Drunk driving has been a problem for decades. It began to be seriously addressed in the early 1980s, particularly because of the founding of MADD (Mothers Against Drunk Driving). The group fought to bring down the blood alcohol level needed to be arrested for drunk driving and for laws that more severely punish people who drive drunk. The number of drunk driving fatalities did drop considerably from 18,125 in 1985 to 9,865 in 2011. However, the figure has started to rise again. It reached 11,654 in 2020.
Another figure that has changed over the past four decades is the percentage of traffic fatalities caused by drunk driving. It 1985, drunk driving resulted in 41% of all fatalities. That fell to 30% in 2020.
Drunk driving deaths also change considerably by age. Most are among younger adults. Among people ages 21 to 24, the figure is 26.4% of all drunk driving deaths. Among people ages 25 to 34, the figure is 26.0%. This drops to 7.1% among adults over 74.
The recent The US DUI Report – The States With the Most and Least Drunk Driving from Zutobi, an online drivers education resource, broke down drunk driving statistics by age, year and state. It pointed out that drunk driving is defined by the National Highway Traffic Safety Administration as a person with a blood alcohol of over .08. However, it also pointed out that “Even a BAC of 0.05, which is within the legal limit, will result in reduced coordination, reduced ability to track moving objects, difficulty steering, and reduced reaction times.”
The study’s researchers created a drunk driving severity score by state.

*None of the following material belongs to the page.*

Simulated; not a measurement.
{"formula": "Na2WO4", "space_group": "Fd-3m", "property": "the electronic and static permittivities, Born charges and optical vibrations at Γ", "method": {"name": "the dielectric response, starting from the crystal as relaxed in PBEsol", "program": "our DFT code", "run_in": "PBEsol", "as_run": ["Our DFT code calculated the response to a field and the vibrations at Γ by perturbation theory in PBEsol, for the relaxed crystal."], "by_quantity": ["birefringence: PBEsol, of the electrons alone, at long wavelengths; in size", "refractive index: PBEsol, of the electrons alone, at long wavelengths"], "in_general": "Perturbation theory gives the electronic permittivity and, except in most magnets, the Born charges. Where it can't take the ground state's functional, another stands in. Harmonic vibrations give the ions' part. Against measurements, r²SCAN's electronic permittivity was typically 5% off (HSE06's 2%), at worst 31% high or 66% low, and the top frequency 3%. Across 120 crystals, r²SCAN's static permittivity was typically 4% off below 20, and 21% above. Our DFT code gives the electrons' response and force constants. A repeat uses VASP. Our own scripts take slopes where runs give only forces or Berry phases, impose symmetry and sum rules, find the modes, and apply Gonze and Lee's formulas."}, "notes": ["Our DFT code calculated the response to a field and the vibrations at Γ by perturbation theory in PBEsol, for the relaxed crystal."], "structure": {"origin_choice": 2, "cell": {"a": 9.109}, "sites": [["Na", "16c", 0, 0, 0], ["W", "8b", 0.375, 0.375, 0.375], ["O", "32e", 0.2617, 0.2617, 0.2617]], "relaxed_in": "PBEsol", "starting_structure": "a measured one from the Crystallography Open Database"}, "values": {"electronic_permittivity": 2.87, "static_permittivity": 6.1, "refractive_index": 1.693, "birefringence": 0, "lowest_optical_vibration_at_Γ_in_cm⁻¹": 89, "highest_vibration_at_Γ_without_the_longitudinal_shift_in_cm⁻¹": 925, "highest_vibration_at_Γ_with_the_longitudinal_shift_in_cm⁻¹": 925}, "notes_on_the_results": {"notes": ["Electronic permittivity ε∞, with the ions held: 2.87. Well below the gap and above the vibrations, the mean gives a refractive index of 1.693.", "Born charges in e, as means over directions: Na +1.24 (principal values +0.78, +1.48 and +1.48), W +3.18, O −1.42 (principal values −2.51, −0.87 and −0.87).", "Static permittivity, with the ions free and the cell held: 6.09. Of the 3.22 that the ions add to the mean, 1.08 comes from the vibration at 219 cm⁻¹ (kinetic energy 96% Na), 0.98 from that at 162 cm⁻¹ (81% Na and 16% W) and 0.72 from that at 289 cm⁻¹ (84% O). The polar vibrations' mean frequency, weighted by what each adds and taken over inverse squares, is 216 cm⁻¹.", "Optical vibrations at Γ, without the longitudinal shift, in cm⁻¹: 89 (×3), 120 (×3), 162* (×3), 165 (×3), 195 (×2), 219* (×3), 231 (×3), 278, 289* (×3), 307 (×2), 364 (×3), 371 (×2), 807 (×3), 822* (×3), 920, 925. Those marked * are infrared-active. The lowest one's kinetic energy is 82% W and 18% O, and the highest one's 100% O. With the field that a long polar wave brings, the polar vibrations reach 889 cm⁻¹ at most, so the highest frequency is still the 925 of one that isn't polar."]}, "run_times": {"this_calculation": ["Our DFT code, PBEsol DFPT Γ-point phonons, permittivity and Born charges with their ground state (14 atoms, 4×4×4 k-mesh): 50 s on 4 vCPUs (AMD EPYC)."]}}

The calculation involves the percentage of road fatalities caused by drunk driving on a per 100,000 resident basis, drunk driving arrests per 100,000 people and the change in drunk driving deaths between 2019 and 2020. Most data came from the Fatality and Injury Reporting System Tool (FIRST).
The state at the top of the list was Montana, with a score of 84.1 out of 100. The next three states are in the same region of the country. South Dakota had a rating of 80.4, followed by Wyoming at 78.7 and North Dakota at 74.8
The state with the lowest score was Delaware, at 27.9.